This article is more than 9 years old

Sorry chaps, Abercrombie & Fitch simply doesn't fit Savile Row

Gustav Temple This article is more than 9 years old

The Row has been the heartland of English bespoke tailoring for 200 years. This is not the place for T-shirts and cargo pants

Tue 24 Apr 2012 15.49 BST

https://www.theguardian.com/commentisfree/2012/apr/24/abercrombie-fitch-doesnt-fit-savile-row

 

A modest band of immaculately dressed chaps and chapettes descended upon Savile Row on Monday to protest against the opening of a children's store by Abercrombie & Fitch. We felt rather strongly that Savile Row is not the right sort of street for the sale of T-shirts, cargo pants and thongs with suggestive slogans on them.

 

The Row is the heartland of English bespoke tailoring, source of the most beautifully crafted suits in the world. It was here that tailors made the uniform worn by Horatio Nelson when he was killed at the Battle of Trafalgar; it was here that Edward VII invented the dinner jacket.

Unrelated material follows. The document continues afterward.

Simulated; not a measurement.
{"formula": "Bi3CoO7", "space_group": "Ama2", "property": "phonon spectrum", "method": {"name": "harmonic phonons by finite displacements in r²SCAN+U", "program": "The DFT code for the forces and phonopy 4.13 for the interpolation, with our own scripts for the force constants and sums", "known_error": "In our tests of r²SCAN on insulators without moments, the highest optical frequency at Γ, without any longitudinal shift, was typically 1.3% from the measured one (91 crystals) and the entropy at 298 K 1.2% (62), with nine in ten within about 6 and 4%, but one soft polar mode was 30% too low."}, "notes": ["The force constants are from frozen waves at 8 distinct wavevectors, on a superlattice that is at least 12 Å across.", "Its magnetic state has less symmetry than its space group, as has any distortion that comes with it, which can split modes, and where it makes two kinds of one named point, the softer is listed.", "The LO–TO splitting is from Born charges and ε∞ found by perturbation theory with r²SCAN+U.", "The sums over the modes are given whether or not the crystal survives to each temperature, and leave out anharmonicity and thermal expansion.", "An instability between the calculated wavevectors could be missed, as could a weak one to a uniform strain.", "The Debye temperature is that of a Debye spectrum with the same mean frequency, and can lie far from the usual one, which rests on the sound waves.", "The dispersion's lines are in the reciprocal axes of the conventional cell, and run from Γ up to the wave that doubles the primitive cell. A point with * is interpolated, which is least sure for the lowest branches, and can make a real mode imaginary. At ζ = 0 the longitudinal modes have their shift for that direction.", "Wavevectors q are in the reciprocal axes of the conventional cell. After ≡ comes the shortest equivalent one.", "The vibrations are calculated without spin–orbit coupling, which can shift them with such heavy atoms.", "The remaining notes are on the crystal's structure and ground state.", "In a compound of low-spin Fe, Co or Ni without moments, the gap in r²SCAN+U can be too wide as well as too narrow."], "caution": "The crystal's structure or ground state is in some doubt; see the notes after the results.", "values": {"has_imaginary_modes": false, "highest_frequency_cm-1": 606, "optical_frequencies_at_gamma_cm-1": [58, 65, 67, 72, 84, 89, 90, 93, 95, 115, 130, 133, 141, 143, 144, 155, 170, 173, 179, 209, 212, 213, 227, 235, 245, 264, 265, 269, 278, 282, 304, 326, 329, 345, 366, 378, 380, 388, 391, 395, 407, 410, 427, 431, 445, 450, 451, 452, 459, 472, 487, 494, 505, 510, 515, 515, 518, 524, 541, 558, 560, 590, 606], "frequencies_at_zone_boundary_cm-1": {"q = (0, 1/2, 1/2)": [44, 46, 50, 66, 68, 72, 76, 84, 88, 89, 95, 113, 123, 130, 135, 140, 151, 152, 154, 170, 171, 184, 190, 209, 216, 224, 226, 237, 255, 265, 267, 290, 296, 306, 315, 325, 336, 362, 373, 375, 390, 401, 409, 411, 417, 426, 430, 441, 451, 455, 479, 489, 491, 495, 502, 503, 506, 513, 524, 529, 537, 539, 557, 576, 594, 599], "q = (1/2, 0, 0)": [45, 45, 56, 56, 65, 65, 84, 84, 98, 98, 106, 106, 123, 123, 131, 131, 141, 141, 187, 187, 194, 194, 206, 206, 213, 213, 230, 230, 256, 256, 283, 283, 309, 309, 346, 346, 366, 366, 376, 376, 397, 397, 406, 406, 422, 422, 433, 433, 443, 443, 461, 462, 488, 488, 507, 507, 512, 512, 525, 525, 534, 534, 556, 556, 597, 597], "q = (1/2, 1/2, 1/2)": [49, 56, 60, 62, 63, 77, 78, 80, 88, 96, 108, 115, 122, 134, 135, 141, 142, 157, 159, 159, 180, 199, 202, 203, 211, 220, 228, 242, 243, 257, 262, 279, 300, 327, 338, 345, 361, 364, 373, 377, 382, 401, 406, 417, 422, 428, 440, 440, 446, 451, 462, 468, 477, 496, 502, 508, 515, 516, 526, 528, 533, 544, 551, 576, 590, 595], "q = (0, 0, 1) ≡ (0, 1, 0)": [50, 58, 60, 64, 66, 67, 74, 75, 77, 78, 94, 113, 127, 135, 136, 138, 145, 145, 156, 176, 179, 183, 188, 194, 203, 225, 237, 244, 248, 257, 262, 281, 302, 307, 310, 319, 326, 361, 377, 385, 396, 397, 416, 418, 420, 421, 425, 468, 472, 473, 481, 483, 491, 494, 500, 500, 507, 511, 526, 537, 539, 553, 556, 572, 583, 589], "q = (1/2, 0, 1) ≡ (1/2, 1, 0)": [57, 57, 65, 65, 71, 71, 84, 84, 94, 94, 102, 102, 118, 118, 133, 133, 154, 154, 169, 169, 188, 188, 200, 200, 210, 210, 237, 237, 249, 249, 271, 271, 307, 307, 334, 334, 360, 360, 382, 382, 396, 396, 415, 415, 425, 426, 445, 445, 454, 454, 476, 476, 483, 483, 504, 504, 519, 519, 537, 538, 546, 546, 551, 551, 589, 589]}, "dispersion_cm-1": {"(ζ, 0, 0)": {"ζ = 0": [0, 0, 0, 58, 65, 67, 72, 84, 90, 91, 93, 95, 124, 130, 133, 143, 144, 155, 169, 170, 173, 179, 212, 213, 214, 235, 245, 246, 265, 269, 278, 282, 296, 304, 326, 329, 346, 366, 378, 380, 391, 392, 407, 410, 418, 427, 431, 450, 451, 452, 459, 472, 487, 494, 504, 505, 510, 515, 518, 520, 524, 541, 558, 560, 590, 606], "ζ = 1/4*": [25, 27, 53, 58, 65, 72, 76, 78, 84, 94, 100, 105, 125, 130, 131, 139, 141, 148, 175, 179, 181, 186, 206, 212, 214, 227, 234, 254, 258, 263, 265, 292, 307, 310, 331, 333, 350, 369, 376, 379, 391, 402, 407, 413, 420, 422, 425, 443, 448, 453, 454, 468, 482, 497, 500, 510, 512, 515, 521, 523, 526, 540, 557, 559, 591, 604], "ζ = 1/2": [45, 45, 56, 56, 65, 65, 84, 84, 98, 98, 106, 106, 123, 123, 131, 131, 141, 141, 187, 187, 194, 194, 206, 206, 213, 213, 230, 230, 256, 256, 283, 283, 309, 309, 346, 346, 366, 366, 376, 376, 397, 397, 406, 406, 422, 422, 433, 433, 443, 443, 461, 462, 488, 488, 507, 507, 512, 512, 525, 525, 534, 534, 556, 556, 597, 597]}, "(0, ζ, 0)": {"ζ = 0": [0, 0, 0, 58, 65, 67, 72, 84, 89, 91, 95, 100, 115, 130, 136, 141, 143, 144, 155, 170, 173, 179, 209, 213, 222, 227, 240, 245, 264, 265, 278, 282, 293, 309, 326, 329, 345, 376, 380, 389, 391, 395, 395, 407, 410, 427, 431, 445, 451, 452, 459, 462, 480, 494, 505, 506, 515, 515, 518, 524, 541, 550, 558, 564, 590, 606], "ζ = 1/2*": [39, 43, 53, 63, 67, 68, 70, 80, 88, 89, 96, 110, 119, 126, 127, 143, 147, 150, 155, 160, 182, 189, 191, 211, 212, 222, 235, 255, 256, 260, 268, 286, 290, 306, 312, 326, 340, 369, 379, 380, 392, 397, 409, 414, 416, 422, 425, 457, 461, 464, 467, 479, 480, 497, 498, 502, 515, 517, 523, 528, 541, 544, 556, 576, 584, 599], "ζ = 1": [50, 58, 60, 64, 66, 67, 74, 75, 77, 78, 94, 113, 127, 135, 136, 138, 145, 145, 156, 176, 179, 183, 188, 194, 203, 225, 237, 244, 248, 257, 262, 281, 302, 307, 310, 319, 326, 361, 377, 385, 396, 397, 416, 418, 420, 421, 425, 468, 472, 473, 481, 483, 491, 494, 500, 500, 507, 511, 526, 537, 539, 553, 556, 572, 583, 589]}, "(0, 0, ζ)": {"ζ = 0": [0, 0, 0, 58, 65, 67, 72, 84, 89, 90, 93, 95, 115, 130, 133, 141, 143, 144, 155, 171, 173, 196, 209, 212, 213, 227, 235, 245, 264, 269, 278, 279, 282, 304, 326, 329, 345, 366, 378, 386, 389, 391, 395, 407, 410, 431, 436, 445, 450, 451, 459, 472, 487, 494, 499, 509, 510, 515, 515, 524, 528, 541, 560, 580, 590, 606], "ζ = 1/2*": [38, 42, 58, 59, 65, 73, 75, 79, 83, 83, 98, 106, 127, 132, 143, 143, 150, 151, 152, 158, 171, 192, 198, 203, 211, 224, 234, 236, 256, 259, 263, 296, 300, 306, 315, 325, 332, 362, 377, 379, 386, 388, 412, 417, 420, 422, 425, 445, 459, 463, 475, 481, 491, 492, 501, 507, 509, 513, 522, 529, 530, 539, 560, 572, 596, 600], "ζ = 1": [50, 58, 60, 64, 66, 67, 74, 75, 77, 78, 94, 113, 127, 135, 136, 138, 145, 145, 156, 176, 179, 183, 188, 194, 203, 225, 237, 244, 248, 257, 262, 281, 302, 307, 310, 319, 326, 361, 377, 385, 396, 397, 416, 418, 420, 421, 425, 468, 472, 473, 481, 483, 491, 494, 500, 500, 507, 511, 526, 537, 539, 553, 556, 572, 583, 589]}}, "density_of_states": {"bin_width_cm-1": 40, "percent_of_modes": [1, 11, 8, 9, 7, 6, 6, 5, 4, 7, 8, 7, 9, 7, 4, 0]}, "mean_frequency_cm-1": 306, "mean_frequency_by_element_cm-1": {"Bi": 117, "Co": 297, "O": 388}, "debye_temperature_of_the_mean_frequency_K": 586, "widest_gap_cm-1": 0, "zero_point_energy_meV_per_atom": 56.8, "vibrational_free_energy_meV_per_atom": {"50 K": 56, "100 K": 54, "200 K": 42, "298 K": 22, "600 K": -77, "1000 K": -266}, "vibrational_entropy_J_per_K_mol_atoms": {"50 K": 2.4, "100 K": 7.0, "200 K": 15.9, "298 K": 23.3, "600 K": 38.8, "1000 K": 51.1}, "isochoric_heat_capacity_J_per_K_mol_atoms": {"50 K": 4.3, "100 K": 9.3, "200 K": 16.6, "298 K": 20.2, "600 K": 23.6, "1000 K": 24.4}, "isochoric_specific_heat_at_298_K_J_per_g_K": 0.279, "mean_on_site_force_constant_N_per_m": {"Bi": 242, "Co": 360, "O": 159}, "rms_displacement_along_one_axis_at_298_K_Å": {"Bi": 0.075, "Co": 0.064, "O": 0.089}, "rms_displacement_along_one_axis_at_0_K_Å": {"Bi": 0.03, "Co": 0.035, "O": 0.058}, "rms_displacement_by_axis_at_298_K_Å": {"Bi": {"a": 0.074, "b": 0.078, "c": 0.073}, "Co": {"a": 0.065, "b": 0.061, "c": 0.065}, "O": {"a": 0.086, "b": 0.089, "c": 0.092}}}, "structure": {"cell": {"a": 7.413, "b": 10.132, "c": 7.723}, "sites": [["Bi", "4a", 0, 0, 0], ["Bi", "4b", 0.25, 0.2004, 0.3363], ["Bi", "4b", 0.25, 0.2466, 0.7947], ["Co", "4a", 0, 0, 0.5805], ["O", "4b", 0.25, 0.067, 0.5838], ["O", "4b", 0.25, 0.1338, 0.0168], ["O", "4b", 0.25, 0.3429, 0.555], ["O", "8c", 0.028, 0.3734, 0.2616], ["O", "8c", 0.0433, 0.3724, 0.8919]], "relaxed_in": "r²SCAN+U (U = 2.3 eV on Co)", "starting_structure": "a calculated one from the Alexandria database"}, "ground_state": {"method": "r²SCAN+U", "program": "dft", "energy_above_hull_meV_per_atom": 86, "magnetic_order": "none"}, "notes_on_the_results": {"notes": ["The optical frequencies at Γ are without the shift of the longitudinal modes, which takes none above the highest.", "The zone's boundary is listed only where a wave doubles the cell. The softest mode there has 88% of its kinetic energy on Bi. Bi moves furthest.", "The spectrum has no gap wider than 6 cm⁻¹.", "The remaining notes are on the crystal's structure and ground state.", "The crystal's relaxation moved far from the starting structure.", "The crystal's relaxation began in space group C222_1 with 22 atoms in the primitive cell, and didn't keep that symmetry."]}, "run_times": {"this_property": ["r²SCAN+U single point, 595 runs: from 27 s (22 atoms, 256 k-points) to 3.9 min (44 atoms, 128 k-points) on 16 vCPUs, summing to 21 h.", "r²SCAN+U DFPT permittivity and Born charges with their ground state (22 atoms, 144 k-points, further k-points of its own for the field's response): 4.7 min on 16 vCPUs (AMD EPYC).", "phonopy, phonon spectrum and thermal properties from given force constants (22 atoms): 12 s on 4 vCPUs (AMD EPYC).", "phonopy, phonon density of states from given force constants (22 atoms): 6 s on 4 vCPUs (AMD EPYC).", "phonopy, phonon dispersion from given force constants (22 atoms): 2 s on 4 vCPUs (AMD EPYC).", "Together these used 335 vCPU-hours."]}}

Savile Row is where the 20th century's most iconic fashion moments were dreamt up: production on Hollywood movies would be halted while actors from Rudolph Valentino to Frank Sinatra were flown over to the Row to have a waistcoat cut properly. Anderson & Sheppard made Fred Astaire's tailcoats, and kept a section of carpet loose, to be peeled back during his fitting so he could ensure the tailcoat flowed around his body correctly by dancing a few steps.

 

Savile Row has maintained its excellent reputation for over two centuries, surviving hard times and boom times and even occasionally moving with the times. In the 1960s, Tommy Nutter opened a shop on Savile Row and made flashy flared tweed suits for Mick Jagger and Elton John; but he made them with as much care and professionalism as he would have made a morning coat for the Prince of Wales.

 

You can go to practically any street in any city in Britain and buy the sorts of clothes peddled by Abercrombie & Fitch. You cannot, however, go to any street in the country to get a bespoke suit, and this is why the trade should remain where it is – so that when the time eventually comes that we can afford Savile Row's prices, we know where to go.

 

The opening of an Abercrombie & Fitch store could well sound the death knell for the Row. The Kooples, another trendy clothes chain not offering a bespoke service, has already lodged an application to open a store at No 5, Savile Row. Within 20 years, the Row could easily become just another London street full of the sorts of global brands that have branches in every major European city.

 

It isn't as if bespoke tailoring is in decline. There has been a recent regeneration of the trade and many Savile Row tailors are doing very well. Richard James and Ozwald Boateng both moved into the Row in the last decade, and their arrival was greeted with suspicion by the established tailors. Yet they have both proved that Savile Row can be modernised in keeping with its ancient traditions and that bespoke tailoring can continue to flourish as a trade. The cost of a bespoke suit is high – as much as £3,500 on Savile Row – but there are many luxury stores on Bond Street that will charge you similar amounts for an off-the-peg number.

 

One of the few connections between Abercrombie & Fitch and Savile Row is the huge mark-up. In traditional tailoring houses, this is because a bespoke suit takes up to 10 weeks to construct, over 60 hours of labour and numerous fittings. In the case of Abercrombie & Fitch, it is because it has used aggressive marketing campaigns to attach a high premium to the letters A and F, especially when cut from frayed bits of denim and glued to a T-shirt.

 

What reverence has Abercrombie & Fitch for the tradition or heritage of Savile Row? It is only interested in the street's iconic status on the tourist map. Its flagship store on Burlington Gardens, which abuts the Row, has already spoiled the ambience of old-world gentlemanly charm. Endless queues of teenagers spill along Savile Row, blocking the entrances to tailors and giving traffic on the Row even less room to manoeuvre.

 

In a deeply ironic twist, a source in the tailoring trade has revealed that Mike Jeffries, CEO of Abercrombie & Fitch, has his suits made on Savile Row. So the man whose company wants to desecrate the Row clearly values its product much more highly than he values its origin. If you had enjoyed a fine lunch at Le Gavroche, would your response be to open up a McDonald's next door?

 

If Abercrombie & Fitch is allowed to open its store on Savile Row, others will follow: eventually, the Row will become like any other street in the world, full of chain stores selling clothes that can be bought in Madrid, Dubai or Tokyo. Where will Jeffries get his suits made then?